* _What the task asks_
If a line of the data below holds the string "elastic", copy it.

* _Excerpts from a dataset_
Simulation summary

[r2SCAN] SnCo4Sc in F-43m, no. 216: perceptual lightness L* = 84, colour parameter a* = 2, yellowness (b*) = 5, CIELAB chroma C* = 5
[r2SCAN] CoNbTi3 in C2/m, no. 12: unsigned quadrupole coupling constant (QCC) of Co = 14.2 MHz, highest Co NQR frequency = 2.72 MHz
[r2SCAN] Mo3V2Ti3 in Immm, no. 71: NN V–Mo separation = 2.43 Å, NN Ti–Mo separation = 2.63 Å
[r2SCAN] Ga2CuIrBa in P4/mmm, no. 123: optical absorption per unit volume of a small spherical particle in water between 400 and 700 nm = 8.9 μm²/μm³, optical absorption per unit volume of a small spherical particle in water between 700 and 1350 nm = 2.7 μm²/μm³
[r2SCAN+rVV10] Ag5YBa2Se6 in C2/m, no. 12: NN Ag–Se separation = 2.52 Å, NN Y–Se separation = 2.88 Å, NN Ba–Se separation = 3.27 Å
[r2SCAN+rVV10 shifted to the HSE06 gap] C6H5N2NaO6 in C2, no. 5: long-wavelength refractive index = 1.93, ion-clamped dielectric constant = 3.73, refractive index at 589 nm = 2.12, Δn (long-wavelength limit) = 0.703, 589 nm birefringence = 0.994, threshold energy for direct absorption of 1 per micrometer = 2.73 eV
[r2SCAN] Zn2Pd2Mg7 in C2/m, no. 12: imaginary part of the interband dielectric function at 0.5 eV = 70, imaginary part of the interband dielectric function at 0.75 eV = 52, imaginary part of the interband dielectric function at 1 eV = 39, imaginary part of the interband dielectric function at 1.25 eV = 33, imaginary part of the interband dielectric function at 1.5 eV = 29, imaginary part of the interband dielectric function at 2 eV = 17
[r2SCAN] GaCuNi2Sc4 in R-3m, no. 166: density of states at the Fermi energy = 0.58 per eV per atom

SevenNet-0 (machine-learned potential) gives trigonal N8 V1 Zr7 [P-3m1] a bulk modulus of 233 GPa.
GGA-PBEsol predicts that rhombohedral Li2 Na2 O1 Se1 [R3m] has a formation energy of -1.2 eV/atom.
r²SCAN predicts that monoclinic Hf2 Nb1 Ni1 Si4 [Pm] has a density of states within about 0.2 eV of the Fermi level of 0.445 states/eV per atom.
r²SCAN gives monoclinic Al5 Co1 Cu1 [Cm] (uniaxial [010] strain of +2.4%, laterally clamped) a density of states within about 0.2 eV of the Fermi level of 0.337 states/eV per atom, an energy relative to the unstrained cell of 6.096 meV/atom and a uniaxial stress, positive in tension of 5.643 GPa.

FeIrO4 (space group #109)
functional: PBEsol
DOS near EF (about ±0.4 eV): 0.529 states/eV per atom
maximum atom-resolved spin moment: 1.064 μ_B

Hf6CoSe2 (space group #157), substitutional Br impurity at the Se site, 1 in 6
functional: HSE06
DOS near EF (about ±0.4 eV): 0.477 states/eV per atom

La2Zn6Ge3 (space group #189), substitutional Al impurity at the Zn site (7-fold site), 1 in 18
functional: PBEsol
DOS near EF (about ±0.4 eV): 0.221 states/eV per atom

PdNiAgIn2 (space group #156), substitutional Au impurity at the Pd site (next to 6 Ag, 2 In and 3 Ni), 1 in 6
functional: PBEsol
DOS near EF (about ±0.4 eV): 0.480 states/eV per atom

MgRuAs (space group #62)
functional: optB86b-vdW
DOS near EF (about ±0.4 eV): 0.450 states/eV per atom

A15 Ta3Sn, substitutional In impurity at the Ta site, 1 in 24
functional: SCAN+rVV10
DOS near EF (about ±0.4 eV): 0.749 states/eV per atom

YZr5N6 (space group C2/m), neutral H interstitial, 36-atom cell
functional: WC
DOS near EF (about ±0.4 eV): 0.300 states/eV per atom

Mo2Ni11PdZn2 (space group I4/mmm)
functional: r²SCAN
DOS near EF (about ±0.4 eV): 0.714 states/eV per atom
alloy formation enthalpy from the P4/mmm parent compounds MoPd6Zn and MoNi6Zn: 46.51 meV/atom

Hf3C2Si (space group #194)
functional: r²SCAN
DOS near EF (about ±0.4 eV): 0.260 states/eV per atom

Y6PdCu5 (space group Cmmm), Pt substituting for Cu (site 2 of 3), 1 in 15
functional: BEEF-vdW
DOS near EF (about ±0.4 eV): 0.722 states/eV per atom

Ta3CN2 (space group #187), substitutional H impurity at the N site (site 1 of 2), 1 in 16
functional: r²SCAN
DOS near EF (about ±0.4 eV): 0.316 states/eV per atom

Nb4Cr3 (space group #191)
functional: LDA
DOS near EF (about ±0.4 eV): 1.053 states/eV per atom

PdAl5 (space group I4/mcm), Cd substituting for Al (9-fold site), 1 in 40
functional: r²SCAN
DOS near EF (about ±0.4 eV): 0.263 states/eV per atom

HfTe2 (space group P-3m1), Ta substituting for Hf, under -2.4% of biaxial strain in the (0001) plane, 11.1% Ta
functional: optB88-vdW
DOS near EF (about ±0.4 eV): 0.329 states/eV per atom

Ta4Ir5Zn (space group P4/mmm), neutral Zn-on-Ta antisite (site 2 of 2), 40-atom cell
functional: r²SCAN
DOS near EF (about ±0.4 eV): 0.603 states/eV per atom

Ca2AgGa3Al4 (space group #115), neutral Ag-on-Ca antisite defect, 30-atom cell
functional: PBEsol
DOS near EF (about ±0.4 eV): 0.284 states/eV per atom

Calculated properties

HSE06 gives NaK₇O₄ (Imm2) a mean distance from Na to its 3 nearest neighbours of 2.398 Å.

DFT results

When K₂FeO₄ (potassium ferrate) [P3̄m1] is calculated with r2SCAN meta-GGA, the volume is 17.1 Å3/atom.
We ran r2SCAN+rVV10 on CuTiGe [Pnma] and found that its net magnetization is 0.00 μB/atom.
We ran r2SCAN+rVV10 on Ni₂MnP [Cmcm] and found that its maximum local moment m_max is 3.39 μ_B, its μ0M is 0.00 T, its absolute spin polarisation at the Fermi level is 0.0 % and its E(lowest non-FM order) − E(FM) is -68 meV per magnetic atom.
When K₃Ta₃O₁₂B₂ [P6̄2m] is calculated with GGA-PBE, the elastic shear modulus is 60 GPa and the Young modulus is 160 GPa.
We ran r2SCAN meta-GGA on Cu₂SrO₂ [I4₁/amd] and found that its net magnetization is 0.00 μB/atom.
We ran r2SCAN+U on SrMnO₃ (strontium manganite) [C2/c] and found that its calculated direct gap Eg^dir is 2.83 eV. Experiment gives SrMnO3 (4H hexagonal perovskite, P63/mmc) a band gap of 2.5 eV (film, UV-Vis transmission).
We ran GGA-PBEsol on TiCo₈S₈ [Fm3̄m] and found that its net magnetization is 0.00 μB/atom.
When Sn₂PtBaAs [I4mm] is calculated with GGA-PBE, the volumetric mass density is 8.24 g cm⁻³, the signed distance to the hull of all other phases (positive above) is 21 meV per atom, the crystal binding energy relative to isolated atoms is 4.04 eV per atom and the electronic DOS g(EF) is 0.25 per eV per atom.
We ran r2SCAN+rVV10 on Be₂KRbO₃ [Pnma] and found that its elastic shear modulus is 20 GPa and its Young modulus is 54 GPa.
We ran r2SCAN+rVV10 on HfBaN₂ [P4/nmm] and found that its bulk modulus B0 is 116 GPa.
When Zn3Ni3Co2Se8 [P-4] (transition: Curie) is calculated with r2SCAN linear response, the Weiss constant θ from linear-response Jij is -330 K and the magnon bandwidth from linear-response theory is 178 meV.
We ran r2SCAN+U+rVV10 on Mn₂LiKO₄ [P2₁/m] and found that its volume is 11.1 Å3/atom.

DFT results

orthorhombic TbPd3Au2 (Cmmm) by r²SCAN => volume 17 Å³/atom
hexagonal Sc5As4Te (P6_3/mmc) by r2SCAN+rVV10 => volume 21 Å³/atom
CoIr4 (R-3m) by r²SCAN => volume 14 Å³/atom
BaCaAlO3Cl (P4/nmm) by r²SCAN => volume 15 Å³/atom
Ag2TeSe (Cm) by r2SCAN+rVV10 => volume 26 Å³/atom
monoclinic PtAg5 (C2/m) by r²SCAN => volume 17 Å³/atom
Fe2B2O5 (P-1) by r2SCAN+U => volume 10 Å³/atom
orthorhombic SiNF (Pmn2_1) by r2SCAN+rVV10 => volume 11 Å³/atom
tetragonal PtGaO4 (I4_1md) by r²SCAN => volume 10 Å³/atom
cubic LiBa4Sb3O12 (Im-3m) by r2SCAN+rVV10 => volume 14 Å³/atom
rhombohedral manganese bismuth telluride (R-3m) by r2SCAN+rVV10 => volume 32 Å³/atom; vs measured: volume 31.69 Å³/atom (diffraction)
triclinic In3AsSe6 (P-1) by r²SCAN => volume 28 Å³/atom
rhombohedral CdInSbTe (R3m) by HSE06+D3 => volume 33 Å³/atom
Zr8BN7 (Fm-3m) by r²SCAN => volume 12 Å³/atom
tetragonal Ti2WB2 (P4/mbm), no spin by r²SCAN => volume 11 Å³/atom
triclinic ordered GeSe0.875S0.125 (P-1) by r2SCAN+rVV10 => volume 23 Å³/atom
orthorhombic Y3Zn2Al3 (Cmcm) by r²SCAN => volume 22 Å³/atom
tetragonal Sc4O3 (I4/mmm), no spin by r²SCAN => volume 13 Å³/atom
trigonal ZnReB4C16N16 (P-3m1) by r2SCAN+rVV10 => volume 15 Å³/atom
Ni2Ga3 (P-3m1) by r2SCAN+rVV10 => volume 13 Å³/atom; vs measured: volume 13.89 Å³/atom (diffraction)
rhombohedral Mg2MnWO6 (R3) by r²SCAN => volume 11 Å³/atom
CsCo3O6 (C2/m) by r²SCAN => volume 14 Å³/atom
Sr3AlGe2 (C2/m) by r²SCAN => volume 32 Å³/atom
monoclinic Ti3Ta2C4 (C2/m) by r²SCAN => volume 12 Å³/atom
tetragonal Fe11Co5 (P4/mmm) by r²SCAN => volume 11 Å³/atom
triclinic ZrMoO4 (P-1) by r²SCAN => volume 11 Å³/atom
orthorhombic Y4PtCu3 (Pmm2) by LDA => volume 20 Å³/atom
Ca2LaFe2GaO8 (Pm) by HSE06 => volume 12 Å³/atom
monoclinic K3GaTe3 (P2_1/c) by r2SCAN+rVV10 => volume 37 Å³/atom
trigonal Ba12La8Ti8Nb7SbO60 (P3m1) by r²SCAN => volume 13 Å³/atom
cubic Ba4TiSb4 (P-43n) by r2SCAN+rVV10 => volume 40 Å³/atom
monoclinic BiIn2O5 (C2/c) by r²SCAN => volume 14 Å³/atom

Computed values

Formula & Space group & Case & Theory & Remark & net spin moment [μ_B/atom] & experimental value \\
\hline
Ba2PbOsO6 & Fm-3m & at 3 GPa & r²SCAN & - & 0.21 & - \\
NiCoO2 & R-3m & (11-20) biaxial strain, ε = -1.2% & GGA-PBE & - & 0.25 & - \\
TiBr2 & Fm-3m & - & GGA-PBEsol & - & 0.67 & - \\
Hf2RuTiO8 & C222 & - & LDA & - & 0.16 & - \\
FePt3 & P4/mmm & (001) biaxial strain, ε = +3.6% & r²SCAN & - & 0.00 & unstrained FePt3 (disordered, Fm-3m): saturation moment per atom = 1 μB (disordered by plastic deformation, 24.9 at.% Fe) \\
LiFeNb2O6 & Pmm2 & at 8 GPa & HSE06 & - & 0.31 & - \\
HfMn6Ga6 & P6/mmm & on the lattice of HfMn6Sn6 & r²SCAN & - & 1.57 & - \\
BiMn & P63/mmc & +2.4% (0001) biaxial strain, out-of-plane dimension fixed & LDA & - & 1.67 & unstrained BiMn (low-temperature phase (LTP), P63/mmc): saturation moment per atom = 1.9 μB (low temperature, approximate, magnetometer) \\
FeBiO3 & R3c & -1.5% (0001) biaxial strain, out-of-plane dimension fixed & LDA & not the ground state & 0.59 & FeBiO3 (perovskite): saturation moment per atom = 0.01 μB (in a saturating field, 5 K, weak ferromagnetism of canted antiferromagnet, epitaxial film, SQUID magnetometry) \\
AuBe5-type Ni5Zr & F-43m & (111) biaxial strain, ε = +2.4% & PW91 & - & 0.10 & - \\
AuIr2Mn & Pmm2 & - & LDA (VWN) & not the ground state & 0.77 & - \\
rhombohedral FeLaO3 & R-3c & antiferromagnetic order between adjacent (0001) planes & LDA & - & 0.00 & FeLaO3 (orthorhombic perovskite, Pnma): saturation moment per atom = 0.0088 μB (single crystal, in a saturating field, weak ferromagnetic moment of canted antiferromagnet, bulk) \\
AlMn3C & Pm-3m & antiferromagnetic order between adjacent (111) planes & GGA-PBE & - & 0.00 & AlMn3C (Pm-3m): saturation moment per atom = 0.726 μB (powder, 77 K, Faraday balance) \\
AlVC2 & P3m1 & - & GGA-PBEsol & - & 0.02 & - \\
CuIn2GeO6 & P-6m2 & +1.2% biaxial strain in the (0001) plane & r²SCAN & - & 0.12 & - \\
MnInO3 & P63/mmc & - & PBE+U & not the ground state & 0.80 & - \\
Sn2Co3Mn3 & P-4m2 & (001) biaxial strain, ε = -1.6% & WC & - & 1.44 & - \\
Ca3VO4 & Pm-3m & - & HSEsol & - & 0.00 & - \\
TiCrLiO4 & Imma & (010) biaxial strain, ε = +1.6% & GGA-PBEsol & - & 0.00 & - \\
CoFeMn & I4mm & +2.25% shear deformation between [100] and [001] & GGA-PBE & doubtful & 0.46 & - \\
Mn3Fe3Cd2 & P-6m2 & - & r²SCAN & - & 2.18 & - \\
SbVS4 & P63/mmc & magnetic ordering: ferromagnetic & PBE+D3(BJ) & - & 0.15 & - \\
CeRbOSe & Pmm2 & (001) biaxial strain, ε = +3.6% & GGA-PBEsol & - & 0.25 & - \\
NiMgK2F6 & Fm-3m & under 5 GPa pressure & AM05 & - & 0.20 & - \\
V2AgLiF8 & Cmcm & - & r²SCAN & - & 0.33 & - \\
PdPtFeMn & Pmmm & lattice parameters set to MnFePtNi values & TPSS & - & 1.41 & - \\
NaLiNi2O3 & P212121 & - & r²SCAN & - & 0.00 & - \\
CoRh & P-6m2 & +1.5% (11-20) biaxial strain, out-of-plane dimension fixed & GGA-PBEsol & - & 1.23 & - \\
Ni2SrO4 & Pnma & - & r²SCAN & - & 0.29 & - \\
NiCuAgPt & Pmmm & - & GGA-PBE & doubtful & 0.07 & - \\
CuNi2Co2 & R3m & - & GGA-PBEsol & - & 0.84 & - \\
Au2Mn & I4/mmm & - & optB86b-vdW & - & 1.33 & saturation moment per atom = 1.16 μB (tetragonal, in a saturating field, field-induced ferromagnetic state, extrapolated to infinite field and 0 K, magnetization) \\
When trigonal In₂N [P3m1] is calculated with r2SCAN+rVV10, the width of the energy window where the principal components of Re ε differ in sign is 0.12 eV, the C* value in CIELAB colour space is 7, the perceptual lightness L* is 87, the redness (a*) is -3, the b* component in CIE L*a*b* color space is 7 and the smallest principal plasma frequency ħω_p is 1.27 eV.

We ran DFT-PBEsol on tetragonal Be₂CuRu [P4/mmm] and found that its ΔEf is -0.18 eV per atom.

When ZnSc2S4 [Fd-3m] is calculated with r2SCAN+rVV10, the frequency of the lowest Γ-point optical mode is 100 cm-1 and the highest phonon frequency is 405 cm-1.

We ran HSE06 with spin-orbit coupling on B3 AgF and found that its energy gap Eg from HSE06 with spin-orbit interaction is 1.73 eV, its E_inv (HSE06, negative for inverted bands) is 1.73 eV and its HSE06 topological band gap is 0.00 eV.

We ran DFT-r2SCAN on trigonal Li₂ReRh₃Ru₂ [P3m1] and found that its cell volume per atom is 13.7 Å³ per atom.

We ran r2SCAN+rVV10 on hexagonal AlGeLiO₄ [P6₄22] (remark: without LO-TO splitting) and found that its top zone-centre optical mode is 1000 cm-1.

We ran the Bethe-Salpeter equation (on r2SCAN's bands) on rhombohedral BiCsF₆ [R3̄] (gap: G0W0) and found that its BSE-calculated electron–hole binding energy of the lowest-lying spin-singlet exciton is 3.286 eV, its energy offset ΔE of the lowest optically bright exciton from the lowest singlet state is 687 meV, its first bright exciton's total oscillator strength is 0.84 per nm³, its oscillator strength of the first bright exciton along its strongest polarization direction is 1.3 per nm³ and its ΔEST is 353.4 meV.

When rhombohedral Bi₂C₃N₆ [R3̄c] is calculated with DFT-r2SCAN, the crystallographic density Dx is 4.48 g/cm³, the decomposition energy ΔEd (compound minus competing phases) is 242 meV/atom and the cohesive energy Ec is 4.86 eV per atom.

When cubic H₆InK₂Rh [Fm3̄m] is calculated with DFT-HSE06, the cell volume per atom is 13.8 Å³ per atom.

We ran r2SCAN+rVV10 on monoclinic P₂S₆Zn₂ [C2/m] and found that its frequency of the lowest Γ-point optical mode is 57 cm-1 and its highest Γ-point phonon frequency including LO–TO splitting is 603 cm-1.

When orthorhombic HgK₂Te₂ [Ibam] is calculated with r2SCAN, of the electrons alone, at long wavelengths, the optical birefringence is 0.361 and the refractive index is 2.292.

We ran DFT-r2SCAN on rhombohedral AsBHg₆O₇ [R3] and found that its ΔEf is -0.90 eV per atom.

When KBeP [P63/mmc] is calculated with DFT-HSE06, the computed Eg^dir is 1.96 eV, the crystallographic density Dx is 2.11 g/cm³ and the decomposition energy ΔEd (compound minus competing phases) is 30 meV/atom.

When orthorhombic RuY₂ [Pnma] is calculated with DFT-r2SCAN, the ΔEf is -0.28 eV per atom.

We ran DFT-HSE06 on cubic Cs₂SbTl [Fm3̄m] and found that its ΔEf is -0.12 eV per atom.

When monoclinic La₂MgO₆Ti [P2₁/c] is calculated with DFT-r2SCAN, the electronic part of the relative permittivity (εel) is 4.81, the frequency of the lowest Γ-point optical mode is 86 cm-1, the highest Γ-point phonon frequency including LO–TO splitting is 711 cm-1, the lowest IR-active phonon frequency is 98 cm-1 and the birefringence in the static limit is 0.28.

Computed values

Formula & Space group & Functional & Remark & Electron effective mass m* [m₀] \\
\hline
Cs3RbAu2AsP & Pm & r²SCAN & - & 0.42 \\
CaMgTl2Br6 & R-3 & r²SCAN & - & 0.60 \\
Sr2Ca4TeS5 & C2 & r²SCAN & doubtful & 0.43 \\
trigonal PbB2O3F2 & P31m & BEEF-vdW & - & 1.05 \\
Sn6SiS6O2 & Imm2 & rVV10 & - & 0.48 \\
RbScO2 & P4/nmm & GGA-PBEsol & doubtful & 1.02 \\
orthorhombic Sc2Se2Te & Immm & TASK & - & 0.68 \\
orthorhombic Cd2SnZn2Te5 (cadmium tin zinc telluride) & Imm2 & TASK & - & 0.29 \\
monoclinic Cs2PuBr5Cl & Cm & r²SCAN & doubtful & 2.71 \\
monoclinic Sn2TeSe2S4 & C2 & LDA & doubtful: the gap is so narrow that the bands may be inverted & 0.39 \\
trigonal YTlGeBr6 & P312 & LDA & - & 0.83 \\
rhombohedral KLi2As (potassium lithium arsenide) & R-3m & GGA-PBEsol & - & 0.17 \\
rhombohedral ordered Sr0.5Ca0.5O & R-3m & mTASK & - & 0.55 \\
orthorhombic CsCaBr2Cl & Cmmm & GGA-PBEsol & - & 0.45 \\
PbHg2TeSSe & P21 & GGA-PBEsol & - & 0.29 \\
trigonal ordered Hf0.8Zr0.2S1.2Se0.8 & P3m1 & r2SCAN+D3(BJ) & - & 0.66 \\
Pb4SnS3Se2 & Imm2 & r²SCAN & doubtful & 0.14 \\
tetragonal Hf2Pt2TlSb (hafnium platinum thallium antimonide) & I-42d & r²SCAN & doubtful & 0.71 \\
trigonal CaAl2C2 (calcium aluminum carbide) & P-3m1 & AK13 & - & 0.44 \\
tetragonal ordered Mg0.5Cd0.5SiAs2 & I-4 & LDA & - & 0.19 \\
Mg3Zn3SiO8 & C2/m & GGA-PBEsol & - & 0.30 \\
monoclinic CsLi2Cl2I & P2_1/m & HSE06 & - & 0.41 \\
Rb3ScAl2Sb3H3 & R3 & r2SCAN+D3(BJ)-ATM & - & 0.73 \\
Rb4K2OTe2 & I4/mmm & MS0 & - & 0.35 \\
orthorhombic Al2S2Se & Imm2 & LDA & - & 0.37 \\
Sn4PN7 & R3 & optB88-vdW & - & 0.40 \\
GaBPSb & I212121 & HLE17 & - & 0.35 \\
rhombohedral Ca2AuN (calcium gold nitride) & R3m & optB88-vdW & doubtful & 0.18 \\
NaGeP & P3m1 & MS2 & - & 0.27 \\
ScAs3Se4Te2 & Cm & rVV10 & doubtful: the gap is so narrow that the bands may be inverted & 0.26 \\
rhombohedral Cs2Ge2O3 & R-3m & r²SCAN & - & 0.30 \\
monoclinic TlIn2H3F6 & C2/m & GGA-PBEsol & - & 0.58 \\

formula & symmetry & method & result \\
\hline
Hf4AgZnAl4Ga2 & P-1 & PET-OMAD-S (machine-learned potential) & G$_{Hill}$ 77.84 GPa; E$_{Hill}$ 191.2 GPa; highest Gamma-point phonon wavenumber of the calculated cell 437.8 1/cm; ΔH$_{mix}$ relative to Hf$_{4}$AgZnAl$_{6}$ (C2/m) and Hf$_{4}$AgZnGa$_{6}$ (C2/m) -10.38 meV/atom \\
GeCSi3 & Cm & SevenNet-0 (machine-learned potential) & G$_{Hill}$ 36.86 GPa; E$_{Hill}$ 96.97 GPa; highest Gamma-point phonon wavenumber of the calculated cell 664.5 1/cm \\
SnSiGe2O8 & P-1 & SevenNet-0 (machine-learned potential) & G$_{Hill}$ 118.2 GPa; E$_{Hill}$ 299.2 GPa; highest Gamma-point phonon wavenumber of the calculated cell 801.8 1/cm; ΔH$_{mix}$ relative to SnGe$_{3}$O$_{8}$ (C2/m) and SnSi$_{3}$O$_{8}$ (C2/m) 9.851 meV/atom; Poisson's ratio (Hill) 0.266; longitudinal sound velocity v$_{l}$ (polycrystalline) 7.967 km s⁻¹ \\
Sc$_{2}$YN$_{3}$ & Immm, orthorhombic & PBE & G$_{Hill}$ 136.5 GPa; E$_{Hill}$ 327.4 GPa; Poisson's ratio (Hill) 0.199; longitudinal sound velocity v$_{l}$ (polycrystalline) 8.667 km s⁻¹; v$_{t}$ (polycrystal) 5.312 km s⁻¹; Debye temperature from elastic wave velocities 749.5 K \\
Calculated properties

LDA run on In₄NPAs₂ [R3m], -2% uniaxial deformation along [11̄00] finished: atomic volume = 23 Å^3/atom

Computed values

With ωB97M-V/C-PCM//B3LYP-D4, we obtain for the aqueous Al(OH)2(H2O)-NHAl(OH)2(H2O) + HCl reaction (Al–N cleavage, AlN cluster model) (3 further explicit waters, etchant at 1 mol/L, its parts already together, a path on which the metal first binds the new group) (remark: this method missed its lab check; includes the metal's uptake of water; the metal may hold too few waters; forms with a further bridge, which can be much lower, were left out) a Gibbs energy of the reactant complex relative to the separated reactants (25 °C) of -44.2 kJ/mol, a Gibbs energy of the first transition state relative to the separated reactants (Al-Cl forms, 25 °C) of -16.8 kJ/mol, a Gibbs energy of the intermediate relative to the separated reactants (with the bond whole and a new group other than water on the metal, 25 °C) of -28.1 kJ/mol, a Gibbs energy of the second transition state relative to the separated reactants (Al-N breaks, 25 °C) of -1.9 kJ/mol and a Gibbs energy of the product complex relative to the separated reactants (25 °C) of -68.4 kJ/mol.
Calculations on the aqueous oxidation of the Si-C bond of Si(OH)3-CH2SiH3 (a cluster model of SiC or SiCO) by peracetic acid (3 further explicit waters, etchant at 1 mol/L, multistep oxidation) with r2SCAN-D4/SMD//B3LYP-D4 (remark: this method missed its lab check) yield a Gibbs energy of the reactant complex relative to the separated reactants (25 °C) of 9.8 kJ/mol, a Gibbs energy of the first transition state relative to the separated reactants (Si-O forms and H transfer, 25 °C) of 88.1 kJ/mol, a Gibbs energy of the intermediate relative to the separated reactants (adduct, 25 °C) of 49.9 kJ/mol, a Gibbs energy of the second transition state relative to the separated reactants (C-O forms, Si-C breaks, O-O breaks and 3 H transfers, 25 °C) of 89.6 kJ/mol and a Gibbs energy of the product complex relative to the separated reactants (25 °C) of -298.3 kJ/mol.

* _Written reply_
When K₃Ta₃O₁₂B₂ [P6̄2m] is calculated with GGA-PBE, the elastic shear modulus is 60 GPa and the Young modulus is 160 GPa.
We ran r2SCAN+rVV10 on Be₂KRbO₃ [Pnma] and found that its elastic shear modulus is 20 GPa and its Young modulus is 54 GPa.
Sc$_{2}$YN$_{3}$ & Immm, orthorhombic & PBE & G$_{Hill}$ 136.5 GPa; E$_{Hill}$ 327.4 GPa; Poisson's ratio (Hill) 0.199; longitudinal sound velocity v$_{l}$ (polycrystalline) 8.667 km s⁻¹; v$_{t}$ (polycrystal) 5.312 km s⁻¹; Debye temperature from elastic wave velocities 749.5 K \\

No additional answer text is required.